Now I tried tackling this question from different sizes and perspectives (and already asked a couple of questions here and there), but perhaps only now can I formulate it well and ask you (since I have no good ideas).
Let there be $k, n \in\mathbb{Z_+}$. These are fixed.
Consider a set of $k$ integers $S=\{0, 1, 2, ... k-1\}$.
We form a sequence $a_1, a_2, ..., a_n$ by picking numbers from $S$ at random with equal probability $1/k$.
The question is - what is the probability of that sequence to be sorted ascending, i.e. $a_1 \leq a_2 \leq ... \leq a_n$?
Case $k \to \infty$:
This allows us to assume (with probability tending to $1$) that all elements $a_1, ..., a_n$ are different. It means that only one ordering out of $n!$ possible is sorted ascending.
And since all orderings are equally likely (not sure why though), the probability of the sequence to be sorted is
$$\frac{1}{n!}.$$
Case k = 2:
Now we have zeroes and ones which come to the resulting sequence with probability $0.5$ each. So the probability of any particular n-sequence is $\frac{1}{2^n}$.
Let us count the number of possible sorted sequences:
$$0, 0, 0, \ldots, 0, 0$$ $$0, 0, 0, \ldots, 0, 1$$ $$0, 0, 0, \ldots, 1, 1$$ $$\ldots$$ $$0, 0, 1, \ldots, 1, 1$$ $$0, 1, 1, \ldots, 1, 1$$ $$1, 1, 1, \ldots, 1, 1$$
These total to $(n+1)$ possible sequences. Now again, any sequence is equally likely, so the probability of the sequence to be sorted is
$$ \frac{n+1}{2^n}. $$
Question:
I have no idea how to generalize it well for arbitrary $k, n$. Maybe we can tackle it together since my mathematical skills aren't really that high.

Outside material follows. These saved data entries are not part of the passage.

Compound; Symmetry; System; Theory; E_form [eV]
CoCu2S4Si; Pmn21, #31; neutral sulfur vacancy, S-rich; ML-DFT (r2SCAN); 3.1
Ba2ZnMnO5; Pmc21; neutral O vacancy, O-rich; ML-r2SCAN+U; 2.4
InNaPd3Sn; P3m1, #156; neutral palladium vacancy, Pd-rich; ML-DFT (r2SCAN); 0.9
CdInMg5NaO8; P1, #1; neutral oxygen vacancy, O-rich; ML-DFT (r2SCAN); 4.8
BN4Zr5; Cmcm, #63; neutral boron vacancy, B-rich; ML-DFT (r2SCAN); 1.7
boron arsenate (BAsO4); I-4, #82; neutral oxygen vacancy, O-rich; ML-DFT (r2SCAN); 2.7
Hf7La2Mo2O23; Pm, #6; neutral lanthanum vacancy, La-rich; ML-DFT (r2SCAN); 13.4
MnN4Sr3; Pmn21, #31; neutral nitrogen vacancy, N-rich; ML-DFT (r2SCAN); 1.0
Co3Fe5; P4/mbm, #127; neutral cobalt vacancy, Co-rich; ML-DFT (r2SCAN); 2.4
La4Mg4Mn2N10Te; Pmn21, #31; neutral nitrogen vacancy, N-rich; ML-DFT (r2SCAN); 0.9
Na3CeBi2Se6; C2/m; neutral Se vacancy, Se-rich; ML-r2SCAN+rVV10; 2.9
BeCu2GeSe4; I-4, #82; neutral copper vacancy, Cu-rich; ML-DFT (r2SCAN); 0.3
GaHfPd2; P63/mmc, #194; neutral hafnium vacancy, Hf-rich; ML-DFT (r2SCAN); 3.6
As3C2HfMg9N7; R3m, #160; neutral magnesium vacancy, Mg-rich; ML-DFT (r2SCAN); 2.6
ZrMnGe; P4/nmm; neutral Ge vacancy, Ge-rich; ML-DFT (r2SCAN); 3.4
Sc5Mn3Cr4Fe2Ir6; Pc; neutral Mn vacancy, Mn-rich; ML-DFT (r2SCAN); 1.5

The number of possible sequences is $k^n$. Then number of favourable outcomes, namely weakly increasing sequences, is $\binom{n+k-1}{k-1}=\binom{n+k-1}n$. The probability of finding the random sequence to be increasing is $$ \frac{\binom{n+k-1}{k-1}}{k^n} = \frac{\binom{n+k-1}n}{k^n} = \prod_{i=1}^n\frac{k+i-1}{ik}. $$ To see why the binomial coefficient gives the number of weakly increasing sequences, imagine drawing a bar chart for the function, and tracing a path from position $(0,1)$ (at height $1$ to the left of the first bar) to $(n,k)$ (at height $k$ to the right of the last bar) across the tops of the bars. The path has $n+k-1$ steps, of which $n$ are horizontal across the top of a bar, and $k-1$ are vertical to increase the height.